As Tod helpfully explained in his original article about the outage, the catastrophe resulted from a bad situation (filer in read-only mode) being made worse by certain actions that were taken (resetting the affected volume which pushed it offline for 2 days while a fsck executed). So it makes sense that the natural aims of any solution would be to architect a solution like this:
- if a volume goes into read-only mode as a result of filesystem corruption that the NAS controller detects, there should be some online replica to which the site could be cut-over both in read-only and read-write mode;
- if an action needs to be taken on a volume that would cause an fsck, that volume should be offline and the site served from a replica;
- whatever actions are taken to restore service must not make the situation worse.

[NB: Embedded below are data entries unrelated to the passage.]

Reported measurements

formula	Vickers hardness (lab-measured) [kgf/mm²]
VC (film, wear-resistant coating)	2600
WC (microhardness)	2450
Fe75P10C15 (amorphous, melt-spun wire)	895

When Y (residual resistivity subtracted, 200 K) is measured, the resistivity is 38 μΩ cm.
When Cu (electrical conductivity, high-purity, approximate, 300 K) is measured, the resistivity is 1.7 μΩ cm.
Researchers measured Ag (99.9% Ag, 291 K) and found that its resistivity is 1.7 μΩ cm.
Researchers measured Pd (200 K) and found that its resistivity is 6.9 μΩ cm.
When C (graphite, printed as conductivity, in the basal plane) is measured, the resistivity is 40 μΩ cm.
When Au (77 K) is measured, the resistivity is 0.5 μΩ cm.
When Cu (conductivity, pure, 373 K) is measured, the resistivity is 2.2 μΩ cm.
Researchers measured Os (600 K) and found that its resistivity is 23 μΩ cm.
When Mn is measured, the resistivity is 159 μΩ cm.
Researchers measured La (298 K) and found that its resistivity is 56 μΩ cm.
Researchers measured Hf (polycrystal, α, iodide-process Hf, up to 1.5% Zr, 800 K) and found that its resistivity is 102 μΩ cm.
When Sn (I41/amd, β, 504 K) is measured, the resistivity is 22 μΩ cm.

YFe2SiC is a metal ($E_g$ = 0 eV). FeCo is a metal, with no band gap. KFeS2 is characterized by a band gap of 0.35 eV. FeNb4Se8 has no band gap: it is a metal. Al8Fe4Np has a band gap of 0 eV. It is a metal. The conduction band of Ca2FeOsO6 lies 1.2 eV above its valence band. UFe2Ge2 is a metal ($E_g$ = 0 eV). Cs2NaFeCl6 possesses a band gap of around 2.07 eV. Lu(FeGe)2 is a metal ($E_g$ = 0 eV). FeC2(SN)2 exhibits a band gap of 3.2 eV.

composition, source, value [Ti atoms per metal site]
"NbSe2 (P63/mmc): Ti fraction x on the Nb sites at the lower end of the narrow range (x = 0.05 to 0.09) in which Nb(1-x)Ti(x)Se2 forms the 4Hb polytype, with alternating octahedral and trigonal-prismatic layers, instead of the 2H structure of pure NbSe2", experimental, 0.05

When MgMn1.18Al0.82O4 (spinel, solid solution at the cubic-tetragonal composition boundary, 298 K) is measured, the unit cell is a = 8.34 Å.
Researchers measured CaCO3 (aragonite) and found that its unit cell is a = 4.959 Å, b = 7.964 Å, c = 5.737 Å.
When UAlNi (P-62m, Fe2P type) is measured, the unit cell is a = 6.733 Å.
When Pd14Ag2Te9 (I4/m, powder, lukkulaisvaaraite) is measured, the unit cell is a = 8.96 Å, c = 11.822 Å.
When Nb2O5 (T (orthorhombic), 298 K) is measured, the unit cell is a = 6.175 Å.
Researchers measured BeCO3(H2O)4 and found that its unit cell is a = 5.13 Å, c = 15.8 Å.
When La0.7Sr0.3MnO3 (film, pseudocubic, in-plane, 1150 A film strained on (100) LaAlO3) is measured, the unit cell is a = 3.86 Å.
Researchers measured Mn2Si2O6 (primitive clinopyroxene) and found that its unit cell is a = 9.864 Å, b = 9.179 Å, c = 5.298 Å.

Band gap
- BaSn₅: 0 eV
- PbSnF₄: 3.5 eV
- SnSe: 0.9 eV
- CsBa₂SnS₄Cl: 2.6 eV
- Cu₂NiSnSe₄: 1.1 eV
- SnZrSe₃: 1.07 eV
- Ca₂Sn: 0.9 eV
- Sn₄Se₃S: 0.94 eV
- Sr₂Si₅N₈: 4.68 eV
- Sr₂SnS₅: 2.38 eV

Values from experiment

According to lab measurements, InSb (F-43m, zincblende, 300 K) has an electron mobility of 76000 cm²/(V s).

Experiment gives Mn2SiO4 (Pnma) an elastic constant C12 of 92 GPa. Experiments find that BaF2 (Fm-3m, 300 K) has an elastic constant C12 of 40 GPa.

Reported measurements

Experiment gives As (amorphous, film, maximum of Im(-1/eps) from optical data) a bulk plasmon energy of 18 eV.
Experiment gives V (main high-energy loss peak) a bulk plasmon energy of 21 eV.
Experiments find that CdSnP2 (maximum of energy loss function, thinned crystal about 50 nm) has a bulk plasmon energy of 15.7 eV.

## Li2Yb5B3O13 (P21/m)
Measured results
unit cell: 11.6 Å³ per atom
## WC (polycrystal, 500 K)
Measured results
linear thermal expansion coefficient: 4.3 10⁻⁶/K

## Mo (800 K)
Measured results
linear thermal expansion coefficient: 6.2 10⁻⁶/K

## CdGa2Se4 (along a, 300 to 873 K)
Measured results
linear thermal expansion coefficient: 14 10⁻⁶/K

## Rh (293 to 773 K)
Measured results
linear thermal expansion coefficient: 9.8 10⁻⁶/K

## U (orthorhombic, along c, 298 K)
Measured results
linear thermal expansion coefficient: 23 10⁻⁶/K

## AlN (ceramic, 773 to 1273 K)
Measured results
linear thermal expansion coefficient: 6.9 10⁻⁶/K

## Tm (P63/mmc, hcp, along c)
Measured results
linear thermal expansion coefficient: 20 10⁻⁶/K

## Pd (mean coefficient)
Measured results
linear thermal expansion coefficient: 11 10⁻⁶/K

## TiO2 (along c, 299 to 728 K)
Measured results
linear thermal expansion coefficient: 10 10⁻⁶/K

## Sb (approximate, 298 K)
Measured results
linear thermal expansion coefficient: 11 10⁻⁶/K

## La0.7Ca0.3CrO3 (perovskite, in air, oxygen content 3-delta, 570 to 1270 K)
Measured results
linear thermal expansion coefficient: 12 10⁻⁶/K

## CaCO3 (R-3c, calcite, along c)
Measured results
linear thermal expansion coefficient: 26 10⁻⁶/K

## Al6Si2O13 (mullite, mean over a temperature range)
Measured results
linear thermal expansion coefficient: 5.1 10⁻⁶/K

## Be (commercial grade S-200F)
Measured results
linear thermal expansion coefficient: 11 10⁻⁶/K

## Cu (573 K)
Measured results
linear thermal expansion coefficient: 18 10⁻⁶/K

## Be13U (293 K)
Measured results
linear thermal expansion coefficient: 13 10⁻⁶/K

## Cu (electrolytic tough pitch, commercial purity, 298 K)
Measured results
linear thermal expansion coefficient: 17 10⁻⁶/K

## Co (313 K)
Measured results
linear thermal expansion coefficient: 12 10⁻⁶/K

## Al2O3 (trigonal, along c)
Measured results
linear thermal expansion coefficient: 7.2 10⁻⁶/K

## BP (F-43m, 300 K)
Measured results
linear thermal expansion coefficient: 2.9 10⁻⁶/K

## (ZrO2)0.97(Y2O3)0.03 (P42/nmc, tetragonal, along c, 298 to 873 K)
Measured results
linear thermal expansion coefficient: 11 10⁻⁶/K

## Mg (mean linear, 273 to 373 K)
Measured results
linear thermal expansion coefficient: 27 10⁻⁶/K

## Cr (500 K)
Measured results
linear thermal expansion coefficient: 9.5 10⁻⁶/K

## ZrN (fcc)
Measured results
linear thermal expansion coefficient: 6 10⁻⁶/K

## Pb (400 K)
Measured results
linear thermal expansion coefficient: 30 10⁻⁶/K

## Pt0.68Rh0.32 (293 to 1273 K)
Measured results
linear thermal expansion coefficient: 10 10⁻⁶/K

## La0.7Ca0.3CrO3 (orthorhombic perovskite, 298 to 1273 K)
Measured results
linear thermal expansion coefficient: 12 10⁻⁶/K

## Zn (along c, 273 to 573 K)
Measured results
linear thermal expansion coefficient: 57 10⁻⁶/K

## Zn (in the basal plane, 60 K)
Measured results
linear thermal expansion coefficient: -2 10⁻⁶/K

## Ni (polycrystal, 273 to 373 K)
Measured results
linear thermal expansion coefficient: 13 10⁻⁶/K

## ZnO (along c, 100 K)
Measured results
linear thermal expansion coefficient: -0.62 10⁻⁶/K

## Zn (along c)
Measured results
linear thermal expansion coefficient: 63 10⁻⁶/K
Measured properties

## AgGaGe9Se20 (orthorhombic, calculated from X-ray cell)
Experimental results
density: 4.609 g/cm³

## H2O (P63/mmc, ice Ih, 250 K)
Experimental results
density: 0.92 g/cm³

## Cs4Pb4(NH3)5 (Pbcm)
Experimental results
density: 4.606 g/cm³

## AlP
Experimental results
density: 2.42 g/cm³

## CaSiO3 (P21/c, β' (para-wollastonite))
Experimental results
density: 2.92 g/cm³

## Er (hexagonal, 123 K)
Experimental results
density: 9.1012 g/cm³

## Sc2O3 (Ia-3, D5_3)
Experimental results
density: 3.89 g/cm³

## Cu (300 K)
Experimental results
density: 8.9312 g/cm³

## P4S7 (specific gravity at 17 C, 290 K)
Experimental results
density: 2.19 g/cm³

## SnCl2 (solidified from melt, specific gravity 25/4 C, 298 K)
Experimental results
density: 3.952 g/cm³

## Pb (fcc, 293 K)
Experimental results
density: 11.342 g/cm³

## Co8.52Fe8.04Th2.22 (R-3m, powder, modified Th2Zn17 type, X-ray density)
Experimental results
density: 9.33 g/cm³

Reported measurements

(UO3)4(H2O)5 (at 589 nm, greatest principal value) by measurement -> refractive index 1.91
KNO3 (at 589 nm, niter, middle principal value) by measurement -> refractive index 1.5
AlO(OH) (at 589 nm, boehmite, middle principal value) by measurement -> refractive index 1.65
Na2Mg3Al2Si8O22(OH)2 (at 589 nm, glaucophane, greatest principal value) by measurement -> refractive index 1.648
(NH4)4CeF8 (at 589 nm, least principal value) by measurement -> refractive index 1.468
Cu3(MoO4)2(OH)2 (at 589 nm, greatest principal value) by measurement -> refractive index 2.02
NH4HF2 (at 589 nm, solid, anisotropic crystal, single value) by measurement -> refractive index 1.39
Cu2Pb5(SO4)3(CO3)(OH)6 (caledonite, red light, middle principal value) by measurement -> refractive index 1.846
Table 2. Band-gap energy of some solids
Material	E_g (eV)
Mn0.47Zn0.53SiN2	3.8
manganese(II) carbodiimide	3.4
La2MnNiO6	1.4
copper manganese antimonide (MnCuSb)	0
MnSb2S4	1.0
copper manganese tin sulfide	1.59
manganese	0
YMn2O5	1.21
BiMnVO5	1.8
TbMn2O5	1.4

The band gap is 1.2 eV for CuTe2I, 2.32 eV for lead(II) iodide (PbI2), 6.0 eV for calcium iodide, 0.14 eV for bismuth(I) iodide (BiI), 5.58 eV for BaBrI, 1.3 eV for cesium hexaiodoplatinate, 1.38 eV for Cs2TiI2Br4, 6.2 eV for potassium iodide, 1.3 eV for elemental iodine (I) and 1.32 eV for bismuth selenoiodide.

Ag0.5Ga0.5Ge0.5Se2's gap is about 1.86 eV.

The gap of GeSbBiTe4 is around 0.2 eV.

Mo3Ge is a metal (E_g = 0 eV).

It takes about 0.8 eV to lift an electron across the gap of Ca3GeO.

The gap of CsSn0.28Ge0.72Br3 is around 2.3 eV.

Ca3Ge13Rh4 has no gap: it is a metal.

Experimental results

Experiment gives YAlO3 (orthorhombic, along principal axis 1) a linear thermal expansion coefficient of 9.5 10⁻⁶/K.
Experiment gives Mg (slope at 0 C from quadratic length fit, 273 K) a linear thermal expansion coefficient of 25 10⁻⁶/K.
Experiment gives Al4.48Si1.52O9.76 (mullite, undoped sinter-mullite, x = 0.24, along a, 573 to 1173 K) a linear thermal expansion coefficient of 3.9 10⁻⁶/K.
Experiments find that As (R-3m, A7, along c) has a linear thermal expansion coefficient of 40 10⁻⁶/K.
Experiments find that SrO (273 to 1473 K) has a linear thermal expansion coefficient of 13 10⁻⁶/K.
Experiment gives Zr (P63/mmc, α (hcp), 298 K) a linear thermal expansion coefficient of 5.9 10⁻⁶/K.
Experiment gives Pu (Im-3m, ε, bcc, phase stable 479 to 640 C) a linear thermal expansion coefficient of 36 10⁻⁶/K.
Experiments find that Al2O3 (in the basal plane, 273 to 1700 K) has a linear thermal expansion coefficient of 8.2 10⁻⁶/K.
Experiment gives K (polycrystal, 273 to 323 K) a linear thermal expansion coefficient of 85 10⁻⁶/K.
Experiment gives Y3Fe4Al1O12 (polycrystal, 623 K) a linear thermal expansion coefficient of 11 10⁻⁶/K.
Experiments find that Ta (mean coefficient, 293 to 673 K) has a linear thermal expansion coefficient of 6.6 10⁻⁶/K.
Experiments find that SiC (ceramic, porosity 0-5%, 293 to 1255 K) has a linear thermal expansion coefficient of 4 10⁻⁶/K.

Reported measurements

Al2O3 (ceramic, 99.5% alumina, 298 to 573 K) | experimental | linear thermal expansion coefficient 7 10⁻⁶/K
Zn (293 K) | experimental | linear thermal expansion coefficient 26.7 10⁻⁶/K
NH4Br (solid, 306.6 K) | experimental | linear thermal expansion coefficient 61.66 10⁻⁶/K
AlN (P63mc, wurtzite, 298 to 1623 K) | experimental | linear thermal expansion coefficient 6.04 10⁻⁶/K
SiO2 (amorphous, film, PECVD, approximate) | experimental | linear thermal expansion coefficient 2.3 10⁻⁶/K
Pu (α, simple monoclinic, 294 to 377 K) | experimental | linear thermal expansion coefficient 54 10⁻⁶/K
Ir (polycrystal, 273 to 1273 K) | experimental | linear thermal expansion coefficient 7.9 10⁻⁶/K
Zr5Si3 (approximate, read from graph, 473 to 1273 K) | experimental | linear thermal expansion coefficient 7.2 10⁻⁶/K
UO2 (ceramic, not stated whether mean up to T, 773 K) | experimental | linear thermal expansion coefficient 9.3 10⁻⁶/K
Pu (γ, within the phase's stability range) | experimental | linear thermal expansion coefficient 35 10⁻⁶/K
Ti3SiC2 (mean) | experimental | linear thermal expansion coefficient 9.1 10⁻⁶/K
Tb (P63/mmc, hcp, along c) | experimental | linear thermal expansion coefficient 17.9 10⁻⁶/K
ZrO2 (tetragonal, 273 to 1273 K) | experimental | linear thermal expansion coefficient 10.5 10⁻⁶/K
Au (electroformed pure gold) | experimental | linear thermal expansion coefficient 15.2 10⁻⁶/K
Pd (100 K) | experimental | linear thermal expansion coefficient 8.5 10⁻⁶/K
LiH (polycrystal, mean, pressed rods, 300 to 366 K) | experimental | linear thermal expansion coefficient 31.5 10⁻⁶/K
Si3N4 (ceramic, HIPed, with Mg, Fe, Al, W additives or impurities) | experimental | linear thermal expansion coefficient 3.5 10⁻⁶/K
NiO (573 to 1073 K) | experimental | linear thermal expansion coefficient 14 10⁻⁶/K
BN (film) | experimental | linear thermal expansion coefficient 1 10⁻⁶/K
Al (273 to 673 K) | experimental | linear thermal expansion coefficient 26.5 10⁻⁶/K
Sn (in the basal plane, 12 K) | experimental | linear thermal expansion coefficient -0.12 10⁻⁶/K
Cu (commercial purity, oxygen-bearing, 293 to 473 K) | experimental | linear thermal expansion coefficient 17.28 10⁻⁶/K
U (α, along c, 293 K) | experimental | linear thermal expansion coefficient 19 10⁻⁶/K
Th (273 to 373 K) | experimental | linear thermal expansion coefficient 11.2 10⁻⁶/K
LaCoO3 (perovskite, approximate average) | experimental | linear thermal expansion coefficient 20 10⁻⁶/K
TlCl0.7Br0.3 (KRS-6, nominal composition, 298 K) | experimental | linear thermal expansion coefficient 50 10⁻⁶/K
TaN (along c, 93 to 300 K) | experimental | linear thermal expansion coefficient 3.05 10⁻⁶/K
Si (Fd-3m, diamond structure, approximate, nearly constant above this temperature, 1200 K) | experimental | linear thermal expansion coefficient 4.4 10⁻⁶/K
Al (polycrystal, cast, 99.7% Al, 293 to 573 K) | experimental | linear thermal expansion coefficient 25.6 10⁻⁶/K
BN (pyrolytic, deposited at 1600 C, parallel to deposition surface, along a, 273 to 1348 K) | experimental | linear thermal expansion coefficient 0.4 10⁻⁶/K
La (500 K) | experimental | linear thermal expansion coefficient 6.5 10⁻⁶/K
SiO2 (amorphous, fused silica, fibre) | experimental | linear thermal expansion coefficient 0.54 10⁻⁶/K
With a forbidden gap of around 1.93 eV, Na₂MnGe₂Se₆ is a semiconductor.

Ca₃GeO possesses a forbidden gap of 0.8 eV.

LaAlGe has a forbidden gap of 0 eV. It is a metal.

Take the forbidden gap of SrGe₂O₃S₂ to be 3.73 eV.

The forbidden gap in Li₂Ga₂GeS₆ amounts to 3.51 eV.

Another example is Ge₂Sb₂Te₅, with a forbidden gap of 0.5 eV.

Measured properties

formula, source, standard entropy [cal/(mol K)]
KF(H2O)2 (298 K), lab-measured, 36
CsCl (298 K), lab-measured, 24
GaS (298 K), lab-measured, 13.8
PCl5 (298 K), lab-measured, 40.8
"CaF2 (fluorite, 298 K)", lab-measured, 16.4
ZrBr4 (298 K), lab-measured, 53.7
"NaAlSi2O6 (dehydrated analcite, 298 K)", lab-measured, 41.9
GaSe (298 K), lab-measured, 16.8
"Ce (γ, 298 K)", lab-measured, 17.2
"PbO (red, tetragonal, 298 K)", lab-measured, 15.85
"Ga2O3 (β, 298 K)", lab-measured, 20.31
UN (298 K), lab-measured, 15
Au (298 K), lab-measured, 11.35
"Na5P3O10 (form I, quenched, 298 K)", lab-measured, 91.25
"C (graphite, 298.15 K)", lab-measured, 1.352
Tl (298 K), lab-measured, 15.35
"Cu2O (cuprite, 298 K)", lab-measured, 22.08
KCoF3 (298.15 K), lab-measured, 39.4
MgCl2(H2O)2 (298 K), lab-measured, 43
"V2O4 (α, 298 K)", lab-measured, 24.5
PbCl2 (298 K), lab-measured, 32.5
ThN (298 K), lab-measured, 13.4
SrBr2 (298.15 K), lab-measured, 33.8
ThN (298 K), lab-measured, 13.7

| Compound | Band-gap energy (eV) |
|---|---|
| Sr2CeIrO6 | 0.3 |
| SrSi2O2N2 | 5.88 |
| Sr3.00N0.92O0.060Sb1.00 | 1.15 |
| strontium hexaboride | 1.0 |
| Ag2SrSiS4 | 2.08 |
| strontium titanium trioxide (SrTiO3) | 3.2 |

LaCu5
Band gap: 0 eV

LaPd3
Band gap: 0 eV

LaNi3Cu2
Band gap: 0 eV

LaBrC
Band gap: 0 eV

LaMnO3
Band gap: 1.1 eV

LaN5Si3
Band gap: 4.5 eV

Reported measurements

compound	static permittivity (lab-measured)
CaF2 (Fm-3m, fluorite, at radio frequencies)	6.8
Ba0.85Ca0.15Zr0.1Ti0.9O3 (film, tetragonal, at 1 kHz, maximum near zero bias field, epitaxial film on SrTiO3, clamped, along [110], 298 K)	546
Ge (approximate)	16
LaGaO3 (at 1 MHz, 300 K)	25
MgFe2O4 (at 4.5 GHz, quenched from 1200 C, 298 K)	9.7
Bi12GeO20	38
NaCl (Fm-3m, rock salt, slowly varying field)	5.8
Ba4Sm9.333Ti18O54 (ceramic, tungsten bronze type, microwave frequency)	81
KNbO3 (orthorhombic, clamped, along axis 2, 298 K)	780
PbZrO3 (ceramic, small alternating voltage, 298 K)	80
Sr0.2Ca0.8TiO3 (ceramic, at 1.4 GHz)	181
BeO (ceramic, ceramic of density 2.8 g/cm3)	6.5
Ba(Y0.5Nb0.5)O3 (ceramic, microwave)	37
Nb2O5 (M, uncertainty of 100, along needle axis)	200
LiF (table mostly at 300 K)	8.9
Ba3NiSb2O9 (ceramic, at 7.8 GHz)	14
BaTiO3 (ceramic, tetragonal, at 1 kHz, grain size 0.46 um, loss tangent 0.27, 298 K)	1310
CaTiO3 (ceramic, sintered with 1-2 wt% ZrO2)	150
Ca3Fe3.5V1.5O12 (Ia-3d, ceramic, garnet, over 97% dense)	13
BeO (ceramic, at 10 GHz, 94% dense)	6.7
LaAlO3 (film)	28
InP (at 1 THz)	12
Y1.5Sm0.5BaZnO5 (ceramic, microwave frequency)	16
SrZrO3 (film, epitaxial film, 298 K)	25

Another example is CsInSn2Se6, with a forbidden gap of 1.78 eV.

The accepted value for the forbidden gap of LiH3(SeO3)2 is 4.9 eV.

Take the forbidden gap of ScCuS2 to be 2.05 eV.

Sc5Si3 has no forbidden gap: it is a metal.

Laboratory data

[experimental] GaAs (acceptor, ground level, for Cu): defect level above the valence band = 0.15 eV
[experimental] C (Fd-3m, diamond, acceptor, activation energy, for B): defect level above the valence band = 0.37 eV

Laboratory data

Q: What shear modulus has been measured for Al4.68Si1.32O9.66 (Pbam, ceramic, mullite, 0.6% porosity)?
A: 86.91 GPa.

Task: give the experimental result for Be3Al2Si6O18 (beryl, 298 K).
Answer: shear modulus 79.2 GPa

Task: give the experimental result for CaCO3 (R-3c, polycrystal, calcite, polycrystalline average, 298 K).
Answer: shear modulus 32 GPa

Q: What shear modulus has been measured for Ti (polycrystal, 99.0% Ti commercial purity, annealed bar)?
A: 44.8 GPa.

Q: What shear modulus has been measured for Mg (polycrystal)?
A: 16.55 GPa.

Q: What shear modulus has been measured for Cu?
A: 49.27 GPa.

Q: What shear modulus has been measured for KBr0.385I0.615 (Fm-3m, rock salt, Hill average of single-crystal constants, 300 K)?
A: 6.54 GPa.

Task: give the experimental result for MgY (Pm-3m, Voigt average from measured stiffnesses).
Answer: shear modulus 26.8 GPa

Q: What shear modulus has been measured for Zr (P63/mmc, hcp)?
A: 35 GPa.

Q: What shear modulus has been measured for Lu?
A: 27.1 GPa.

Task: give the experimental result for Nd3Ga5O12 (Ia-3d, garnet, cubic, Hill average of single-crystal constants, 293 K).
Answer: shear modulus 83.54 GPa

Task: give the experimental result for Ag.
Answer: shear modulus 28 GPa

Task: give the experimental result for Ca3Al2(SiO4)3 (Ia-3d, grossular garnet, 600 K).
Answer: shear modulus 103.1 GPa

Task: give the experimental result for Ag (value used in dislocation work-hardening analysis).
Answer: shear modulus 25.69 GPa

Task: give the experimental result for Mg1.74Fe0.26SiO4 (wadsleyite (β)).
Answer: shear modulus 108 GPa

Task: give the experimental result for SiO2 (β-SiO2 (hexagonal), isotropic average, 873 K).
Answer: shear modulus 41.4 GPa

Task: give the experimental result for Mg2SiO4 (isotropic average, 1200 K).
Answer: shear modulus 68.6 GPa

Q: What shear modulus has been measured for CaB2Si2O8 (danburite, isotropic average, 298 K)?
A: 64.2 GPa.

Task: give the experimental result for TiB2 (ceramic, average over several tests).
Answer: shear modulus 259 GPa

Task: give the experimental result for Ni.
Answer: shear modulus 83.9 GPa

Task: give the experimental result for SiC (β, unrelaxed, resolved on {111}<110> slip system).
Answer: shear modulus 168 GPa

Q: What shear modulus has been measured for TiB2 (300 K)?
A: 230 GPa.

Q: What shear modulus has been measured for LiCl (Fm-3m, rock salt, Hill average of measured single-crystal constants, 295 K)?
A: 19.26 GPa.

Task: give the experimental result for Sr.
Answer: shear modulus 6.2 GPa

Task: give the experimental result for SiO2 (stishovite, Voigt-Reuss-Hill average, 298 K).
Answer: shear modulus 232.2 GPa

Task: give the experimental result for W (isotropic average from single-crystal elastic constants, 300 K).
Answer: shear modulus 160.2 GPa

Task: give the experimental result for SiC (ceramic).
Answer: shear modulus 158 GPa

Q: What shear modulus has been measured for Pt?
A: 64.3 GPa.

Q: What shear modulus has been measured for B2O3 (amorphous)?
A: 7 GPa.

Task: give the experimental result for Sm (trigonal).
Answer: shear modulus 19.5 GPa

Task: give the experimental result for Fe (298 K).
Answer: shear modulus 81.15 GPa

Task: give the experimental result for CaF2 (polycrystal).
Answer: shear modulus 40.9 GPa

These are some of the requirements, amongst many others, against which a solution is being architected.
It’s also clear that having a 1.2TB filesystem for the entire website is not a smart design, and that we at CBC.ca Operations need to do some work to re-architect that in a significantly smarter way. At a high level, we are trying to think of the website content that frequently changes, such as news stories and images, as a small "working set". The size of the working set will be small, just like L1 cache lines on a processor, and we’ll use an LRU-style cache-eviction strategy on a, say, quarterly basis to purge the working set to an archive area. The archive area could be very large, potentially on slower storage, and backed up less frequently, and failure of the archive area, while still bad, would not be visible by most of the audience.
The challenge, of course, is to make all of this transparent to the end-user; in an ideal solution, the physical path name of an asset would not change, and the move from the working set to the archive area would be totally transparent. Some logic will have to intercept the request, serve it from the working set if available, or serve it from the archive if not available in the working set. The question is, where can/should that logic live? In order of priority-by-wishful-thinking, the logic could live:
- In the storage device’s firmware/operating system
- In a special filesystem driver implementation on the host server; for example, a logical Union Filesystem overlaying two physical NFS exports;
- In the userland application, e.g. use of fancy mod_rewrite rules in Apache.
I think that the Union Filesystem idea holds some promise, but we’d want it to be operating system independent. A combination of options 1 and 2 would probably be the ideal scenario, with a UnionFS-like layer being implemented at the storage device firmware level. Still, I feel that this may be too esoteric of a requirement for our storage vendor (I could be wrong!) and we might end up having to go with option 3.
I hope this sheds some light on why fixing a technical problem isn’t quite as simple as some armchair sysadmins would make it out to be. While I’m not happy in the least that we had a serious storage outage, I am delighted that in the aftermath, we’re having some very good technical discussions internally and hopefully will be able to build a resilient and flexible storage infrastructure that will meet the availability requirements of the site.